If you've ever looked around the various blogs, forums, and miscellaneous sights of the interwebs, you are probably familiar with the term "fandex." You are probably also familiar with the fact that most of them, objectively speaking, are absolutely terrible, usually in some combination of useless, underpriced, or bizarrely over-specific. (And sometimes, impressively, all three at once.) In fact, it's often a source of merriment to read through them and laugh at the hilarious attempts at writing a balanced book, as most of them are fantastic failures on that level. However, they aren't failures because their authors are stupid, or bad at the game, or because they didn't put work into them; most commonly, they are simple victims of the fact that game design is
hard, and getting things right is no easy task.
It is a pathetically easy feat to look at a book well after it has come out, after thousands of people have analyzed and tested and examined it to find the best units and builds and point out what is wrong with it.
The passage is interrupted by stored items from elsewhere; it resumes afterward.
First-principles data

Compound, Symmetry, Functional, Result
rhombohedral Sr-Ni-Zn compound Sr2Ni2Zn, "R-3m, rhombohedral", r2SCAN+rVV10, Ni NQCC (absolute value) 16.3 MHz; highest-frequency Ni NQR line 8.13 MHz; electric field gradient Vzz at Zn 7.88 ×10²¹ V/m²; electric field gradient asymmetry η at the zinc nucleus 0.00; Zn NQCC (absolute value) 23.3 MHz; highest-frequency Zn NQR line 6.98 MHz
orthorhombic CaTi2O2(PO4)2, "Fdd2, orthorhombic", r2SCAN, Ti NQCC (absolute value) 84.6 MHz; highest-frequency Ti NQR line 18.0 MHz; electric field gradient Vzz at P 1.20 ×10²¹ V/m²; electric field gradient asymmetry η at the phosphorus nucleus 0.20
Zn3In2Ga4, Fmmm, r2SCAN, Ga NQCC (absolute value) 17.3 MHz; highest-frequency Ga NQR line 9.32 MHz
triclinic Ge2VF8, "P-1, triclinic", r2SCAN+U+rVV10, V NQCC (absolute value) 1.24 MHz; highest-frequency V NQR line 0.253 MHz
trigonal calcium zinc cobalt fluoride (CaZnCoF6), "P-31c, trigonal", r2SCAN+U, Zn NQCC (absolute value) 3.96 MHz; highest-frequency Zn NQR line 1.19 MHz; electric field gradient Vzz at Co 9.76 ×10²¹ V/m²; electric field gradient asymmetry η at the cobalt nucleus 0.00; Co NQCC (absolute value) 99.1 MHz; highest-frequency Co NQR line 21.2 MHz
monoclinic magnesium copper germanide (Mg2Cu3Ge2), "C2/m, monoclinic", r2SCAN, Ge NQCC (absolute value) 28.7 MHz; highest-frequency Ge NQR line 4.68 MHz
orthorhombic Sr-Pd-Tl compound SrPdTl2, "Cmcm, orthorhombic", r2SCAN, Pd NQCC (absolute value) 79.1 MHz; highest-frequency Pd NQR line 23.7 MHz; electric field gradient Vzz at Tl 14.7 ×10²¹ V/m²; electric field gradient asymmetry η at the thallium nucleus 0.65
LiOH, P4/nmm, r2SCAN+rVV10, O NQCC (absolute value) 8.47 MHz; highest-frequency O NQR line 2.54 MHz; electric field gradient Vzz at H 4.68 ×10²¹ V/m²; electric field gradient asymmetry η at the hydrogen nucleus 0.00; H NQCC (absolute value) 0.324 MHz; highest-frequency H NQR line 0.243 MHz
C9H11ClN2O, P-1, r2SCAN+rVV10, Cl NQCC (absolute value) 1.65 MHz; highest-frequency Cl NQR line 0.950 MHz
monoclinic Ca4SbAsI2, "P2/m, monoclinic", r2SCAN+rVV10, As NQCC (absolute value) 25.3 MHz; highest-frequency As NQR line 13.6 MHz
monoclinic Ni-Pd-Cu compound Ni2PdCu5, "C2/m, monoclinic", r2SCAN, Pd NQCC (absolute value) 17.8 MHz; highest-frequency Pd NQR line 5.07 MHz
tetragonal barium strontium manganese oxide (BaSrMn2O5), "P4/mmm, tetragonal", r2SCAN+U, Sr NQCC (absolute value) 59.6 MHz; highest-frequency Sr NQR line 9.93 MHz; electric field gradient Vzz at Mn -4.78 ×10²¹ V/m²; electric field gradient asymmetry η at the manganese nucleus 0.00; Mn NQCC (absolute value) 38.2 MHz; highest-frequency Mn NQR line 11.5 MHz
orthorhombic Ba-Au-Al compound BaAu2Al, "Pnma, orthorhombic", r2SCAN, Al NQCC (absolute value) 4.21 MHz; highest-frequency Al NQR line 1.17 MHz
monoclinic scandium indium fluoride (ScIn2F5), "C2/c, monoclinic", r2SCAN, In NQCC (absolute value) 136 MHz; highest-frequency In NQR line 21.2 MHz
tetragonal Ba-Sc-Mg-Sn compound Ba2ScMg3Sn4, "P-4m2, tetragonal", r2SCAN, Sc NQCC (absolute value) 3.17 MHz; highest-frequency Sc NQR line 0.680 MHz
hexagonal barium molybdenum nitride (Ba3MoN3), "P63/m, hexagonal", r2SCAN+rVV10, Mo NQCC (absolute value) 16.1 MHz; highest-frequency Mo NQR line 4.82 MHz; electric field gradient Vzz at N 4.60 ×10²¹ V/m²; electric field gradient asymmetry η at the nitrogen nucleus 0.58; N NQCC (absolute value) 2.27 MHz; highest-frequency N NQR line 2.04 MHz
BiAs3, R-3m, r2SCAN+rVV10, As NQCC (absolute value) 57.9 MHz; highest-frequency As NQR line 32.9 MHz
monoclinic C5H12BaCl2O11P2, "C2/m, monoclinic", r2SCAN+rVV10, Cl NQCC (absolute value) 76.4 MHz; highest-frequency Cl NQR line 38.2 MHz
monoclinic RbLiNd2Mo4O16, "C2/c, monoclinic", r2SCAN, Li NQCC (absolute value) 0.149 MHz; highest-frequency Li NQR line 0.077 MHz
monoclinic Nb-Pd-Au compound NbPd2Au2, "C2/m, monoclinic", r2SCAN, Pd NQCC (absolute value) 68.0 MHz; highest-frequency Pd NQR line 20.1 MHz
SrCuAu, P-6m2, r2SCAN, Cu NQCC (absolute value) 28.2 MHz; highest-frequency Cu NQR line 14.1 MHz
rhombohedral La-Cu-Zn compound LaCu2Zn, "R3m, rhombohedral", r2SCAN, Zn NQCC (absolute value) 14.2 MHz; highest-frequency Zn NQR line 4.27 MHz
Be2CoCl6, C2/c, r2SCAN+U, Co NQCC (absolute value) 10.2 MHz; highest-frequency Co NQR line 2.13 MHz
orthorhombic barium copper manganese telluride (BaCuMnTe3), "Cmcm, orthorhombic", r2SCAN+rVV10, Cu NQCC (absolute value) 2.11 MHz; highest-frequency Cu NQR line 1.13 MHz; electric field gradient Vzz at Mn 1.42 ×10²¹ V/m²; electric field gradient asymmetry η at the manganese nucleus 0.32; Mn NQCC (absolute value) 11.3 MHz; highest-frequency Mn NQR line 3.33 MHz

DFT results

When LaRhF₇ (No. 14) is calculated with r2SCAN shifted to the HSE06 gap, the n (λ = 589 nm, E at 28° to c) is 1.67, the refractive index at 589 nm for light polarized along b is 1.72 and the refractive index at 589 nm in a direction 57° from the a axis is 1.82. We ran r2SCAN+U shifted to the HSE06 gap on FeSb₃(PO₄)₄ (No. 6) and found that its refractive index at 589 nm in a direction 31° from the a axis is 1.92, its refractive index at 589 nm for light polarized along b is 2.03 and its n (λ = 589 nm, E at 38° to c) is 2.04. When Rb2P3 (Fmmm) is calculated with r2SCAN+rVV10 shifted to the HSE06 gap, the refractive index n along [100] at λ = 589 nm is 3.40, the refractive index at 589 nm for light polarized along b is 2.30 and the refractive index n in the crystallographic c direction at λ = 589 nm is 3.87. We ran r2SCAN+rVV10 shifted to the HSE06 gap on Rb₃AlAs₂ (No. 72) and found that its refractive index n along [100] at λ = 589 nm is 3.03, its refractive index at 589 nm for light polarized along b is 2.85 and its refractive index n in the crystallographic c direction at λ = 589 nm is 2.86. When GdS2 (P21/c) is calculated with r2SCAN shifted to the HSE06 gap, the refractive index n along [100] at λ = 589 nm is 2.89, the refractive index at 589 nm for light polarized along b is 3.25 and the refractive index n in the crystallographic c direction at λ = 589 nm is 3.66. When CsRbGa₂Br₈ (No. 148) is calculated with r2SCAN+rVV10 shifted to the HSE06 gap, the index of refraction at 589 nm for light polarized perpendicular to the c-axis is 1.78 and the refractive index n in the crystallographic c direction at λ = 589 nm is 1.77. When CsLuGeSe3 (P21/m) is calculated with r2SCAN+rVV10 shifted to the HSE06 gap, the n (λ = 589 nm, E at 17° to c) is 2.53, the refractive index at 589 nm in a direction 40° from the a axis is 2.65 and the refractive index at 589 nm for light polarized along b is 3.92. When ScTiV₂O₆ (No. 146) is calculated with r2SCAN+U shifted to the HSE06 gap, the index of refraction at 589 nm for light polarized perpendicular to the c-axis is 3.47 and the refractive index n in the crystallographic c direction at λ = 589 nm is 2.66. When C₂₀H₁₈F₈I₂N₄O₂ (No. 2) is calculated with r2SCAN+rVV10 shifted to the HSE06 gap, the n (λ = 589 nm, E at 57° to c) is 1.56, the refractive index at 589 nm in a direction 35° from the a axis is 1.76 and the index of refraction at 589 nm along a principal axis tilted 26° from b is 1.94. When Re₃HS₄ (No. 12) is calculated with r2SCAN shifted to the HSE06 gap, the refractive index at 589 nm for light polarized along b is 3.20, the refractive index at 589 nm in a direction 6° from the a axis is 3.30 and the refractive index approximately perpendicular to (001) at a wavelength of 589 nm is 3.59. We ran r2SCAN shifted to the HSE06 gap on CeGaSbO₆ (No. 163) and found that its index of refraction at 589 nm for light polarized perpendicular to the c-axis is 2.12 and its refractive index n in the crystallographic c direction at λ = 589 nm is 2.15. When AgVAsO₆ (No. 15) is calculated with r2SCAN shifted to the HSE06 gap, the refractive index at 589 nm for light polarized along b is 3.56, the refractive index at 589 nm in a direction 39° from the a axis is 3.52 and the n (λ = 589 nm, E at 41° to c) is 7.48. We ran r2SCAN+U shifted to the HSE06 gap on BaNiF₅ (No. 71) and found that its refractive index n along [100] at λ = 589 nm is 1.63, its refractive index at 589 nm for light polarized along b is 1.75 and its refractive index n in the crystallographic c direction at λ = 589 nm is 1.69. We ran r2SCAN+rVV10 shifted to the HSE06 gap on GaOF (Pmmn) and found that its refractive index n along [100] at λ = 589 nm is 1.72, its refractive index at 589 nm for light polarized along b is 1.73 and its refractive index n in the crystallographic c direction at λ = 589 nm is 1.67. When Fr₃NpF₆ (No. 12) is calculated with r2SCAN shifted to the HSE06 gap, the refractive index approximately perpendicular to (001) at a wavelength of 589 nm is 1.55, the refractive index at 589 nm for light polarized along b is 1.56 and the refractive index at 589 nm in a direction 4° from the a axis is 1.58. We ran r2SCAN+rVV10 shifted to the HSE06 gap on CrTeCl (No. 156) and found that its index of refraction at 589 nm for light polarized perpendicular to the c-axis is 3.77 and its refractive index n in the crystallographic c direction at λ = 589 nm is 3.11.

It's so
OBVIOUS that Purifiers are undercosted, only a big dumb idiot like Matt Ward could've thought otherwise!
Of course Long Fangs and Grey Hunters are too good, how could they possibly be otherwise? Etc. But all of these accusations of incompetence on the part of the designers deny the fact that even very, very small changes to a game's (or army's) rules can have major, lasting consequences on how it functions.